* _Your assignment_
Print out the data below in full, exactly as written.

=== Given information ===

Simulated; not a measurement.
{"formula": "CsTl2CrCl6", "space_group": "P2_1/c", "property": "Bader charges", "method": {"name": "r²SCAN+U+rVV10 (U = 1 eV on Cr), with Bader's analysis of the density", "program": "our DFT code", "known_error": "In our tests on over 100 crystals, our DFT code's and VASP's mean charges of an element differed by 0.01 e in the median, and by about 0.3 e at most, in perchlorates, where our DFT code's match a calculation with all the electrons."}, "notes": ["A Bader charge is not an oxidation state: in a salt it's usually smaller, and in an alloy it also counts how the atoms share the space.", "Our own script averages the atoms' charges, and gives any maximum of the density on a bond between two like atoms of a non-metal or metalloid to those atoms.", "The values leave out spin–orbit coupling.", "The remaining notes are on the crystal's structure and ground state.", "In our tests on five chlorides and bromides, the gap in r²SCAN with a U was up to 1.5 eV too narrow.", "r²SCAN+U+rVV10 can choose the wrong magnetic order, or give one to a crystal that really has none."], "caution": "The crystal's structure or ground state is in some doubt; see the notes after the results.", "structure": {"cell": {"a": 6.99, "b": 8.48, "c": 11.571, "beta": 121.15}, "sites": [["Cs", "2a", 0, 0, 0], ["Tl", "4e", 0.2142, 0.0566, 0.7451], ["Cr", "2d", 0.5, 0, 0.5], ["Cl", "4e", 0.1904, 0.1432, 0.4763], ["Cl", "4e", 0.2594, 0.713, 0.8782], ["Cl", "4e", 0.4456, 0.1139, 0.2992]], "relaxed_in": "r²SCAN+U+rVV10 (U = 1 eV on Cr)", "starting_structure": "a calculated one from the Alexandria database"}, "values": {"mean_charges_e": {"Cs": 0.88, "Tl": 0.74, "Cr": 1.67, "Cl": -0.67}, "mean_basin_volumes_Å3": {"Cs": 38.8, "Tl": 31.5, "Cr": 9.2, "Cl": 30.1}}, "ground_state": {"method": "r²SCAN+U+rVV10", "program": "our DFT code", "energy_above_hull_meV_per_atom": 49, "magnetic_order": "ferromagnetic", "kind_of_order_is_decided_in_this_method": false}, "notes_on_the_results": {"notes": ["The remaining notes are on the crystal's structure and ground state.", "The magnetic order is undecided, since the lowest states are too close to rank with confidence.", "The gap depends on the order: in r²SCAN+U+rVV10 and on the same k-points, another state, with opposed spins and no net moment, has a gap that is 0.18 eV wider."]}, "run_times": {"this_property": ["Our DFT code, r²SCAN+U+rVV10 single point with Bader charges (20 atoms, 72 k-points, spin-polarised): 49 s on 16 vCPUs (Intel Xeon)."]}}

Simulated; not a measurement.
{"formula": "SrMg30ZnO32", "space_group": "P4/mmm", "property": "effective masses", "method": {"name": "r²SCAN without spin–orbit coupling or phonons, as the bare bands' conductivity masses, averaged over each edge's carriers at 300 K", "program": "The DFT code and BoltzTraP2 26.3.1", "known_error": "In our tests against HSE06 with spin–orbit coupling, r²SCAN's mean masses were 8% off for the electrons of 12 semiconductors and 13% off for the holes of nine, which were mostly too light."}, "notes": ["A carrier's mass is the harmonic mean over directions.", "The distance to the next band is the least at one k-point, among the states within 0.1 eV of the edge.", "Values are capped at 50 mₑ. A heavier mass is only rough, and the interpolation's noise can make it far too light.", "The calculated cell is nearly 32 copies of a smaller one. That folds the bands, so the next band can be the same one, brought from another wavevector.", "The remaining notes are on the crystal's structure and ground state.", "The gap in r²SCAN is typically 20 to 30% too narrow, by our tests."], "values": {"electron_mass_mₑ": 0.37, "electron_masses_by_direction_mₑ": {"in the ab plane": 0.37, "along c": 0.36}, "electron_density_of_states_mass_mₑ": 0.36, "effective_density_of_conduction_states_at_300_K_per_cm3": 5.5e+18, "distance_to_the_next_conduction_band_eV": 2.39, "hole_mass_mₑ": 1.9, "hole_masses_by_direction_mₑ": {"in the ab plane": "over 50", "along c": 0.63}, "hole_density_of_states_mass_mₑ": 5.8, "effective_density_of_valence_states_at_300_K_per_cm3": 3.5e+20, "distance_to_the_next_valence_band_eV": 0.59}, "structure": {"cell": {"a": 8.511, "c": 8.476}, "sites": [["Sr", "1a", 0, 0, 0], ["Mg", "1c", 0.5, 0.5, 0], ["Mg", "1d", 0.5, 0.5, 0.5], ["Mg", "2e", 0, 0.5, 0.5], ["Mg", "2f", 0, 0.5, 0], ["Mg", "4j", 0.2551, 0.2551, 0], ["Mg", "4k", 0.2504, 0.2504, 0.5], ["Mg", "8s", 0.2561, 0, 0.2554], ["Mg", "8t", 0.2506, 0.5, 0.2507], ["Zn", "1b", 0, 0, 0.5], ["O", "2g", 0, 0, 0.2707], ["O", "2h", 0.5, 0.5, 0.2508], ["O", "4i", 0, 0.5, 0.2529], ["O", "4l", 0.2702, 0, 0], ["O", "4m", 0.2589, 0, 0.5], ["O", "4n", 0.2538, 0.5, 0], ["O", "4o", 0.2516, 0.5, 0.5], ["O", "8r", 0.2496, 0.2496, 0.2499]], "relaxed_in": "r²SCAN", "starting_structure": "a calculated one from the Materials Project"}, "ground_state": {"method": "r²SCAN", "program": "dft", "energy_above_hull_meV_per_atom": 46, "magnetic_order": "none"}, "notes_on_the_results": {"notes": ["Holes: 69 mₑ in the ab plane and 0.63 along c, with a harmonic mean of 1.85. Their density-of-states mass, with all bands and valleys, is 5.75 mₑ. At the edge's own wavevector, the next band lies 0.77 eV lower. Among the states within 0.1 eV of the edge, that vertical distance falls to about 0.59 eV."]}, "run_times": {"this_property": ["r²SCAN single point with band energies, 5 runs (64 atoms, 3×3×3 k-mesh): from 15 s (bands at 18 k-points) to 6.0 min (bands at 320 k-points) on 16 vCPUs (Intel Xeon), summing to 16 min.", "BoltzTraP2, band interpolation and Boltzmann transport (64 atoms, 2 bands, 348 irreducible k-points): 2 s on 4 vCPUs (AMD EPYC).", "Together these used 4.2 vCPU-hours."]}}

===

* _Output of the task_
Simulated; not a measurement.
{"formula": "CsTl2CrCl6", "space_group": "P2_1/c", "property": "Bader charges", "method": {"name": "r²SCAN+U+rVV10 (U = 1 eV on Cr), with Bader's analysis of the density", "program": "our DFT code", "known_error": "In our tests on over 100 crystals, our DFT code's and VASP's mean charges of an element differed by 0.01 e in the median, and by about 0.3 e at most, in perchlorates, where our DFT code's match a calculation with all the electrons."}, "notes": ["A Bader charge is not an oxidation state: in a salt it's usually smaller, and in an alloy it also counts how the atoms share the space.", "Our own script averages the atoms' charges, and gives any maximum of the density on a bond between two like atoms of a non-metal or metalloid to those atoms.", "The values leave out spin–orbit coupling.", "The remaining notes are on the crystal's structure and ground state.", "In our tests on five chlorides and bromides, the gap in r²SCAN with a U was up to 1.5 eV too narrow.", "r²SCAN+U+rVV10 can choose the wrong magnetic order, or give one to a crystal that really has none."], "caution": "The crystal's structure or ground state is in some doubt; see the notes after the results.", "structure": {"cell": {"a": 6.99, "b": 8.48, "c": 11.571, "beta": 121.15}, "sites": [["Cs", "2a", 0, 0, 0], ["Tl", "4e", 0.2142, 0.0566, 0.7451], ["Cr", "2d", 0.5, 0, 0.5], ["Cl", "4e", 0.1904, 0.1432, 0.4763], ["Cl", "4e", 0.2594, 0.713, 0.8782], ["Cl", "4e", 0.4456, 0.1139, 0.2992]], "relaxed_in": "r²SCAN+U+rVV10 (U = 1 eV on Cr)", "starting_structure": "a calculated one from the Alexandria database"}, "values": {"mean_charges_e": {"Cs": 0.88, "Tl": 0.74, "Cr": 1.67, "Cl": -0.67}, "mean_basin_volumes_Å3": {"Cs": 38.8, "Tl": 31.5, "Cr": 9.2, "Cl": 30.1}}, "ground_state": {"method": "r²SCAN+U+rVV10", "program": "our DFT code", "energy_above_hull_meV_per_atom": 49, "magnetic_order": "ferromagnetic", "kind_of_order_is_decided_in_this_method": false}, "notes_on_the_results": {"notes": ["The remaining notes are on the crystal's structure and ground state.", "The magnetic order is undecided, since the lowest states are too close to rank with confidence.", "The gap depends on the order: in r²SCAN+U+rVV10 and on the same k-points, another state, with opposed spins and no net moment, has a gap that is 0.18 eV wider."]}, "run_times": {"this_property": ["Our DFT code, r²SCAN+U+rVV10 single point with Bader charges (20 atoms, 72 k-points, spin-polarised): 49 s on 16 vCPUs (Intel Xeon)."]}}

Simulated; not a measurement.
{"formula": "SrMg30ZnO32", "space_group": "P4/mmm", "property": "effective masses", "method": {"name": "r²SCAN without spin–orbit coupling or phonons, as the bare bands' conductivity masses, averaged over each edge's carriers at 300 K", "program": "The DFT code and BoltzTraP2 26.3.1", "known_error": "In our tests against HSE06 with spin–orbit coupling, r²SCAN's mean masses were 8% off for the electrons of 12 semiconductors and 13% off for the holes of nine, which were mostly too light."}, "notes": ["A carrier's mass is the harmonic mean over directions.", "The distance to the next band is the least at one k-point, among the states within 0.1 eV of the edge.", "Values are capped at 50 mₑ. A heavier mass is only rough, and the interpolation's noise can make it far too light.", "The calculated cell is nearly 32 copies of a smaller one. That folds the bands, so the next band can be the same one, brought from another wavevector.", "The remaining notes are on the crystal's structure and ground state.", "The gap in r²SCAN is typically 20 to 30% too narrow, by our tests."], "values": {"electron_mass_mₑ": 0.37, "electron_masses_by_direction_mₑ": {"in the ab plane": 0.37, "along c": 0.36}, "electron_density_of_states_mass_mₑ": 0.36, "effective_density_of_conduction_states_at_300_K_per_cm3": 5.5e+18, "distance_to_the_next_conduction_band_eV": 2.39, "hole_mass_mₑ": 1.9, "hole_masses_by_direction_mₑ": {"in the ab plane": "over 50", "along c": 0.63}, "hole_density_of_states_mass_mₑ": 5.8, "effective_density_of_valence_states_at_300_K_per_cm3": 3.5e+20, "distance_to_the_next_valence_band_eV": 0.59}, "structure": {"cell": {"a": 8.511, "c": 8.476}, "sites": [["Sr", "1a", 0, 0, 0], ["Mg", "1c", 0.5, 0.5, 0], ["Mg", "1d", 0.5, 0.5, 0.5], ["Mg", "2e", 0, 0.5, 0.5], ["Mg", "2f", 0, 0.5, 0], ["Mg", "4j", 0.2551, 0.2551, 0], ["Mg", "4k", 0.2504, 0.2504, 0.5], ["Mg", "8s", 0.2561, 0, 0.2554], ["Mg", "8t", 0.2506, 0.5, 0.2507], ["Zn", "1b", 0, 0, 0.5], ["O", "2g", 0, 0, 0.2707], ["O", "2h", 0.5, 0.5, 0.2508], ["O", "4i", 0, 0.5, 0.2529], ["O", "4l", 0.2702, 0, 0], ["O", "4m", 0.2589, 0, 0.5], ["O", "4n", 0.2538, 0.5, 0], ["O", "4o", 0.2516, 0.5, 0.5], ["O", "8r", 0.2496, 0.2496, 0.2499]], "relaxed_in": "r²SCAN", "starting_structure": "a calculated one from the Materials Project"}, "ground_state": {"method": "r²SCAN", "program": "dft", "energy_above_hull_meV_per_atom": 46, "magnetic_order": "none"}, "notes_on_the_results": {"notes": ["Holes: 69 mₑ in the ab plane and 0.63 along c, with a harmonic mean of 1.85. Their density-of-states mass, with all bands and valleys, is 5.75 mₑ. At the edge's own wavevector, the next band lies 0.77 eV lower. Among the states within 0.1 eV of the edge, that vertical distance falls to about 0.59 eV."]}, "run_times": {"this_property": ["r²SCAN single point with band energies, 5 runs (64 atoms, 3×3×3 k-mesh): from 15 s (bands at 18 k-points) to 6.0 min (bands at 320 k-points) on 16 vCPUs (Intel Xeon), summing to 16 min.", "BoltzTraP2, band interpolation and Boltzmann transport (64 atoms, 2 bands, 348 irreducible k-points): 2 s on 4 vCPUs (AMD EPYC).", "Together these used 4.2 vCPU-hours."]}}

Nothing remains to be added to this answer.